I have build a random forest for multiclass text classification. The model returned an accuracy of 75 %. There are 6 labels, however out of the 6 classes, only 3 are classified and rest are not classified. I would really appreciate if anyone could let me know what went wrong.

Below are the steps i followed.

DATA PREPARATION

  • Creat a word vector for description.

  • Build a corpus using the word vector.

  • Pre-processing tasks such as removing number, whitespaces,
    stopwords and conversion to lower case.

  • Build a document term matrix (dtm).
  • Remove sparse words from the above dtm.

  • The above step leads to a count frequency matrix showing the frequency of each word in its coressponding column.

  • Tranform count frequency matrix to a binary instance matrix, which shows occurences of a word in a document as either 0 or 1, 1 for being present and 0 for absent.

  • Append the label column from the original dataset with the transformed dtm. The label column has 6 labels.

MODEL BUILDING

  • Randomly sample the dtm and split it into a traning set and testing set.
  • Build a base model of random forest with 7-fold cross validation.
  • Check for accuracy of the model on the training set and testing set.

    I am sharing the link to the results ( if it is allowed here).

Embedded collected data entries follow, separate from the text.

Crystal	Symmetry	Method	Remark	Energy of formation [eV/atom]	measured
monoclinic SnMoSe<sub>4</sub>	Cm	rev-vdW-DF2	-	-0.3	-
orthorhombic Os<sub>5</sub>Ir	Amm2	r2SCAN	doubtful: it includes the strain energy of another functional's geometry	0.0	-
Pt4Ag2InGa	P4/mmm	r2SCAN	-	-0.4	-
orthorhombic Ba<sub>2</sub>MgBi<sub>2</sub>	Cmc2<sub>1</sub>	BLYP	doubtful: it includes the strain energy of another functional's geometry	-1.0	-
tetradymite-type Bi2SeTe2	R-3m	OFR2	doubtful: it includes the strain energy of another functional's geometry	-0.3	formation enthalpy = -101.6 kJ/mol (powder, 298 K, EMF of concentration cells)
orthorhombic CoAg<sub>5</sub>	Cmmm	r2SCAN	not the ground state	0.2	-
RuCoCu2Al6	P3m1	PET-OMat-S (machine-learned potential)	-	-0.4	-
PtCoPb2O6	R-3	HSE06	doubtful: it includes the strain energy of another functional's geometry	-0.8	-
monoclinic Cu<sub>8</sub>In<sub>2</sub>Sb	C2/m	LDA	doubtful: it includes the strain energy of another functional's geometry	0.1	-
trigonal HfPbSi<sub>2</sub>O<sub>8</sub>	P3	rSCAN	doubtful: it includes the strain energy of another functional's geometry	-2.5	-
hexagonal ordered W<sub>0.5</sub>Mo<sub>0.5</sub>N	P-6m2	r2SCAN+D3(BJ)	-	-0.4	-
cubic Sc<sub>2</sub>PdCu	Fm-3m	r2SCAN	-	-0.6	-
FeNiCu2	P4mm	PBEsol	-	0.0	-
hexagonal TiTe<sub>2</sub>	P6<sub>3</sub>/mmc	r2SCAN+rVV10	doubtful: it includes the strain energy of another functional's geometry	-0.7	TiTe2 (P-3m1): formation enthalpy = -50.9 kcal/mol
triclinic C<sub>3</sub>H<sub>5</sub>NS<sub>2</sub>	P-1	MACE-MPA-0+D3(BJ) (machine-learned potential)	-	-0.2	-
monoclinic Cr<sub>2</sub>P<sub>2</sub>O<sub>7</sub>	P2<sub>1</sub>/c	PBEsol	-	-2.0	-
Mg4Pt2PdZn	R-3m	PET-OMat-S (machine-learned potential)	-	-0.7	-
CoNi2Ge4	R-3m	PBEsol	-	-0.3	-
NbRh3	P63/mmc	LDA	-	-0.5	-
monoclinic Y<sub>4</sub>Hf<sub>3</sub>Zr<sub>3</sub>O<sub>18</sub>	Cm	r2SCAN	-	-3.7	-
orthorhombic NaAg<sub>3</sub>ZrSe<sub>2</sub>S<sub>2</sub>	Cmm2	PBEsol	-	-0.7	-
YBi	Pm-3m	rMS-RPBEl	-	-0.7	YBi (NaCl type, Fm-3m): formation enthalpy = -44 kcal/mol
TaNi2Si2	I4/mmm	TM	-	-0.6	-
Co2PtPdSi2	P-4m2	r2SCAN	-	-0.4	-
cubic Li<sub>2</sub>PtIn	F-43m	WC	-	-0.6	-
trigonal MoSn<sub>3</sub>Te<sub>8</sub>	P3m1	r2SCAN+rVV10	doubtful: it relaxed to a cell whose proportions differ from the given one's by over 8%	-0.1	-
SbAlO3	R3m	HSE06	-	-2.1	-
trigonal HgCuBrI	P3m1	PET-OMat-S (machine-learned potential)	-	-0.2	-
InAl2	I4/mmm	MACE-MPA-0 (machine-learned potential)	-	0.1	-
cubic FePd	Pm-3m	PBEsol	not the ground state	0.1	-
tetragonal Mg<sub>6</sub>FeS<sub>6</sub>O<sub>2</sub>	I4/mmm	TM	-	-1.4	-
hexagonal SiS<sub>2</sub>	P6<sub>3</sub>/mmc	r2SCAN+D3(BJ)	-	-0.2	SiS2 (Ibam): formation enthalpy = -250.6 kJ/mol (298 K)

First-principles data

Within r2SCAN, tetragonal RbAuC2 (rubidium gold carbide) [P4/mmm, No. 123] (-3% strain applied along the [001] axis) is found to have an energy relative to the unstrained cell of 32.00 meV/atom and a uniaxial stress, positive in tension of -13.78 GPa.
monoclinic BiSbSeTe2 [P2/m, No. 10] (+1.5% strain along [010], no Poisson relaxation) was studied in r²SCAN+D3(BJ), where its energy relative to the unstrained cell equals 1.700 meV/atom and its uniaxial stress, positive in tension equals 1.131 GPa.
SiGeN2O [P1] (-0.75% biaxial strain in the (001) plane) was studied in r2SCAN, where its energy relative to the unstrained cell equals 1.021 meV/atom and its mean in-plane stress, positive in tension equals -1.789 GPa.
Within MACE-MPA-0 (machine-learned potential), Y3LuB4 [Cm] (+1.6% biaxial strain in the (001) plane) is found to have an energy relative to the unstrained cell of 6.167 meV/atom and a mean in-plane stress, positive in tension of 3.344 GPa.
GaSb (gallium antimonide) ([110], [001] shear strain component = +6.75%) was studied in vdW-DF-C09, where its energy relative to the unstrained cell equals 15.15 meV/atom and its shear stress equals 2.398 GPa.
Within PBEsol, orthorhombic Cs2Pd2PtSe4 (cesium palladium platinum selenide) [Fmmm, No. 69] (+1.5% biaxial strain parallel to (010)) is found to have an energy relative to the unstrained cell of 1.189 meV/atom and a mean in-plane stress, positive in tension of 0.438 GPa.
Within PBEsol, 6H-SiC [P63mc] (+3% biaxial strain in the (11-20) plane) is found to have an energy relative to the unstrained cell of 30.56 meV/atom and a mean in-plane stress, positive in tension of 15.12 GPa.
HfZrPtS6 [P3m1] (+2.25% biaxial strain in the (0001) plane) was studied in r²SCAN+D3(BJ), where its energy relative to the unstrained cell equals 12.39 meV/atom and its mean in-plane stress, positive in tension equals 4.045 GPa.
tetragonal GaBP2 [P-4m2, No. 115] (under biaxial strain of +2.4% in the (110) plane, other dimensions fixed) was studied in PBEsol, where its energy relative to the unstrained cell equals 14.71 meV/atom and its mean in-plane stress, positive in tension equals 6.104 GPa.
Within PBEsol, CuCdGaS3 [Cm] (-3% biaxial strain in the (001) plane) is found to have an energy relative to the unstrained cell of 11.40 meV/atom and a mean in-plane stress, positive in tension of -3.026 GPa.
Within EAM (force field), tetragonal TiAu4 intermetallic [I4/m, No. 87] (+1.5% strain along [100], no Poisson relaxation) is found to have an energy relative to the unstrained cell of 2.033 meV/atom and a uniaxial stress, positive in tension of 2.429 GPa.
wurtzite CdTe [P63mc, No. 186] (+0.5% strain applied along the [0001] axis) was studied in r2SCAN, where its energy relative to the unstrained cell equals 0.149 meV/atom and its uniaxial stress, positive in tension equals 0.271 GPa.
BaSrCa2P2O [I4mm] (-0.5% uniaxial strain along [001]) was studied in PBEsol, where its energy relative to the unstrained cell equals 0.166 meV/atom and its uniaxial stress, positive in tension equals -0.449 GPa.
Within PET-OMat-S (machine-learned potential), trigonal InAl2N3 (indium aluminum nitride) [P3m1, No. 156] (+2% strain along [0001], no Poisson relaxation) is found to have an energy relative to the unstrained cell of 5.474 meV/atom and a uniaxial stress, positive in tension of 7.069 GPa.
Within LDA, tetragonal GaAs (gallium arsenide) [P42/mnm, No. 136] (under biaxial strain of +3.6% in the (001) plane, other dimensions fixed) is found to have an energy relative to the unstrained cell of 26.80 meV/atom and a mean in-plane stress, positive in tension of 4.613 GPa.
orthorhombic InGa2AsSb2 [Imm2, No. 44] (+1.5% strain applied along the [001] axis) was studied in PBEsol, where its energy relative to the unstrained cell equals 1.102 meV/atom and its uniaxial stress, positive in tension equals 0.837 GPa.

Computed values

When rock-salt ScS in Fm-3m is calculated with CHGNet 0.3.0 (machine-learned potential), the volume is 17.8 Å^3/atom. Experimentally, it has a volume of 17.23 Å³/atom (diffraction).
We ran GGA-PBEsol on Sr2CrReO6 in Fm-3m (remark: doubtful) and found that its E_form is -2.33 eV per atom.
We ran GGA-PBE on an atomically thin sheet of Pb3ZrS8 (remark: doubtful: the gap is so narrow that the bands may be crossed or inverted) and found that its computed electronic band gap is 0.08 eV.
When Al4GaInP6 in No. 156 is calculated with PBE0@PBE, the computed minimum direct band gap is 3.010 eV.
We ran LDA on Ga2PbO4 in No. 9 (-0.75% (001) biaxial strain) and found that its E_strained − E_unstrained is 0.716 meV atom⁻¹ and its mean in-plane stress (negative in compression) is -1.085 GPa.
When bcc Fe in Im-3m is calculated with GGA-PBEsol, the θD from elastic constants is 520.6 K. In the lab, it shows a Debye temperature of 464 K (single crystal, from elastic constants, from literature single-crystal elastic constants).
We ran PET-OMat-S (machine-learned potential) on SnGeTe2 in No. 6 and found that its lowest zone-centre optic mode frequency (negative when imaginary) is 43.75 1/cm.
We ran GGA-PBE on FeNi2O4 in Fd-3m (+1.6% biaxial strain in the (001) plane) (remark: doubtful) and found that its electronic density of states near the Fermi level (within about 0.4 eV) is 0.818 states/eV per atom, its E_strained − E_unstrained is 1.295 meV atom⁻¹ and its mean in-plane stress (negative in compression) is 1.743 GPa.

formula	symmetry	system	method	remark	formation energy [eV]
WMoGeSi3	P4/mmm	neutral Ge vacancy, 48-atom cell, from the pure elements	r2SCAN meta-GGA	-	2.10
monoclinic magnesium phosphide (Mg5P8)	C2/m	neutral phosphorus vacancy (V_P) (site 3 of 3), 26-atom cell, P-rich	DFT-LDA	doubtful: it includes the strain energy of another functional's geometry	1.46
monoclinic calcium ruthenium bismuth oxide (CaRuBi2O8)	P2/m	neutral oxygen vacancy (V_O) (site 1 of 3), 24-atom cell, from the pure elements	SOGGA	-	0.47
Ca3Mg4La	P4/mmm	neutral Ca interstitial, 32-atom cell, from the pure elements	DFT (PBEsol)	-	2.13
Ca2LaTaO6	R-3	neutral O vacancy, 30-atom cell, from the pure elements	r2SCAN meta-GGA	-	6.88
tetragonal gold silver telluride (AuAg5Te8)	I-4	neutral interstitial silver (Ag_i), 28-atom cell, from the pure elements	DFT-LDA	doubtful: it includes the strain energy of another functional's geometry	0.11
Ta2Se9	P-1	neutral Se vacancy (site 4 of 9), 44-atom cell, Ta-rich	rev-vdW-DF2	doubtful: it includes the strain energy of another functional's geometry	0.04
hexagonal niobium vanadium nitride (Nb4VN5)	P-6m2	neutral vanadium vacancy (Vac_V), 40-atom cell, from the pure elements	HSE06 hybrid DFT	doubtful: it includes the strain energy of another functional's geometry	3.99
First-principles data

## Cd3MgS2Se2 in Cm, -1% (001) biaxial strain
GGA-PBEsol results
volume: 26 Å3/atom

## sodium lithium oxide (NaLiO) in F-43m
SevenNet-0 (machine-learned potential) results
volume: 12 Å3/atom

## PdAu intermetallic in R-3m, +0.75% (0001) biaxial strain
SevenNet-l3i5 (machine-learned potential) results
volume: 17 Å3/atom

## β-Si3N4 in P63/m, at 7.5 GPa
GGA-PBE results
calculated direct gap Eg,dir: 4.618 eV
lab value: Si3N4 (Fd-3m) at ambient pressure: band gap 4.85 eV (powder, soft X-ray emission and absorption)

## barium tantalum titanium oxide (Ba3TaTi2O9) in P4/mmm
r²SCAN results
remark: doubtful
DOS near EF (about ±0.4 eV): 0.193 states/eV per atom

## Ba3SnS5 in I4/mcm
revPBE results
me*: 0.71 m0

## AuHfTeSe in R3m, under 8 GPa pressure
GGA-PBEsol results
volume: 20 Å3/atom

## tin molybdenum oxide (SnMoO5) in Pmn21
SCAN results
remark: doubtful: it includes the strain energy of another functional's geometry
formation enthalpy: -1.9 eV/atom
Crystal  Space group  System  Theory  Computed band gap [eV]  experiment
NaLiSc2S4  P3m1  -1.5% (0001) biaxial strain  DFT (PBEsol)  1.20  -
C10HgMn2O10  P-1  +3% (010) biaxial strain  r²SCAN+rVV10  3.07  -
CaLaFe4Ge4  P4/mmm  -  HSEsol  0.00  -
Ti2Nb2CN  P3m1  -  OFR2  0.00  -
Ti4InAs3  P63/mmc  -  WC  0.00  -
Cu2HPSe4  P1  -  LC-ωPBE  5.95  -
VNi  P4/mmm  +1% [001] uniaxial strain  PBEsol+DMFT  0.00  -
copper metasilicate  R3c  -  LDA+U  0.00  CuSiO3 (dehydrated dioptase, R-3): band gap 3.52 eV (powder, 300 K, UV-VIS reflectance)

First-principles data

| formula | symmetry | system | theory | remark | longitudinal wave velocity of the polycrystalline aggregate [km s⁻¹] | polycrystalline transverse sound velocity [km s⁻¹] | θ$_D$^el [K] |
|---|---|---|---|---|---|---|---|
| LaYMn4Si4 | Cmmm | - | PBEsol | - | 6.231 | 3.502 | 462.4 |
| orthorhombic Ca$_2$Fe$_2$Cu | Immm, no. 71 | - | r2SCAN | not the ground state | 4.507 | 2.669 | 320.7 |
| Gd3Al5O12 | Ia-3d | on the lattice of Gd3Ga5O12 | PET-OMat-S (machine-learned potential) | - | 6.509 | 3.927 | 560.8 |
| KAsN2 | Fd-3m | - | PET-OMAD-S (machine-learned potential) | - | 6.560 | 3.656 | 472.4 |
| tetragonal Ti$_2$PtSiGe | I4/m, no. 87 | - | PBEsol | - | 5.849 | 3.272 | 440.2 |
| cubic Ti$_6$Ga$_2$S | Fm$\bar{3}$m, no. 225 | - | HSE06 | - | 6.388 | 3.447 | 449.1 |
| cubic SrVF$_6$ | Fm$\bar{3}$m, no. 225 | on the lattice of SrMoF6 | PET-OMat-S (machine-learned potential) | - | 4.550 | 2.418 | 288.7 |
| tetragonal CoPd$_3$Ni$_4$ | I4/mmm, no. 139 | - | r2SCAN | - | 5.418 | 2.759 | 397.7 |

Calculated properties

Compound & Symmetry & System & Theory & Result \\
\hline
hexagonal ordered Sn$_{0.5}$Si$_{0.5}$C & P6$_{3}$mc, No. 186 & -0.8% biaxial strain in the (0001) plane & PET-OMAD-S+D3(BJ) (machine-learned potential) & mean atomic volume 12.7 Å³ per atom \\
tetragonal Sr$_{2}$TiNbO$_{6}$ & P4/mmm, No. 123 & +1.6% uniaxial strain along [110] & PBEsol & mean atomic volume 12.5 Å³ per atom \\
VCrB7C & Pm & +1.5% biaxial strain in the (001) plane & WC & theoretical band gap 0.00 eV \\
HfTa3C4 & Pm-3m & at 5 GPa & PET-OMAD-S (machine-learned potential) & lowest optical phonon frequency at Γ (imaginary shown as negative) 122.2 cm-1 \\
trigonal ordered Hf$_{0.5}$Zr$_{0.5}$Se$_{2}$ & P$\bar{3}$m1, No. 164 & +2.25% biaxial strain in the (0001) plane, other dimensions held & PET-OMat-S+D3(BJ) (machine-learned potential) & strain energy 10.46 meV per atom; average in-plane stress (σ$_{xx}$ + σ$_{yy}$)/2 (tensile > 0) 2.924 GPa \\
hexagonal ordered Hg$_{0.5}$Zn$_{0.5}$Te & P6$_{3}$mc, No. 186 & - & HSE06 & theoretical band gap 0.60 eV \\
ZrSe2 & P-3m1 & - & PBE+D3(BJ) & bulk elastic modulus 35 GPa \\
monoclinic Hf$_{2}$Ta$_{3}$WC$_{6}$ & C2, No. 5 & +2% uniaxial strain along [100], other dimensions held & SevenNet-l3i5 (machine-learned potential) & strain energy 6.556 meV per atom; uniaxial stress σ (positive in tension) 8.947 GPa \\
PbBrI & P3m1 & - & LDA & bulk elastic modulus 20 GPa \\
tetragonal Ni$_{3}$Ag$_{3}$Sn$_{2}$ & P4mm, No. 99 & at 10 GPa & r²SCAN & average DOS within approximately ±0.2 eV of the Fermi level 0.412 states/eV per atom \\
monoclinic AgCu$_{4}$Al$_{5}$ & C2/m, No. 12 & - & PBEsol & average DOS within approximately ±0.2 eV of the Fermi level 0.208 states/eV per atom \\
A15 V$_{3}$Co & - & +0.8% biaxial strain in the (001) plane & SevenNet-0 (machine-learned potential) & mean atomic volume 12.6 Å³ per atom \\
cubic YAl$_{3}$N$_{4}$ & P$\bar{4}$3m, No. 215 & - & rVV10 & average electron effective mass 0.25 mₑ \\
SmSbTe & P4/nmm & - & PBE & magnetic moment 1.80 μB per atom \\
orthorhombic Al$_{3}$As$_{2}$Sb & C222$_{1}$, No. 20 & - & PBE & directionally averaged hole effective mass (harmonic mean) 0.201 mₑ; configurational energy (I$\bar{4}$m2 ordering taken as zero) -6.610 meV per atom \\
hexagonal ordered CuSe$_{0.25}$Te$_{0.75}$ & P$\bar{6}$m2, No. 187 & - & PET-OMat-S (machine-learned potential) & mean atomic volume 19.9 Å³ per atom \\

    http://rpubs.com/shanmukha_karthik/346007

Karthik Shanmukha
  • 417
  • 1
  • 5
  • 14
  • 1. Could you please show us a frequency table of label distribution on training set? As the other 3 labels have less proportion (hence unbalanced data), your training set may have really a few (or none) of those labels. 2. I haven't used rpart for multiclass purpose, but you haven't specify depth of trees, hence model may not split enough for all 6 labels. 3. Could you shows us the model summary to check the depth (or average) of trees? – Sixiang.Hu Jan 03 '18 at 10:48
  • @Sixiang.Hu i have added the frequency table of label distribution in training set. check this [link](http://rpubs.com/shanmukha_karthik/346007) – Karthik Shanmukha Jan 04 '18 at 03:44
  • TBH you might want to try using something different than a Random Forest - your dtm will be a sparse matrix, since in any document, most words in the corpus don't occur. Usually SVM or MNB work better https://www.aclweb.org/anthology/P12-2018 – TMrtSmith Feb 23 '18 at 09:58

1 Answers1

0

There could be many possibilities to increase the accuracy: 1. Try to increase the size of classes which have less than 1000 instances. 2. Try to use multiple remove sparse terms threshold such as; 0.991,0.99,0.999, etc. and check your accuracy accordingly 3. Use stemming, it used to give you the root form of words 4. You are only using Term frequency (TF) while creating your dtm. Try to use tfidf score as well by simply adding.

tdm <- DocumentTermMatrix(corpus,
       control = list(weighting = function(x) weightTfIdf(x, normalize = FALSE),stopwords = TRUE))

5. Try to use another package like; from mlr use rangers to train RandomForest.

I hope it works for you.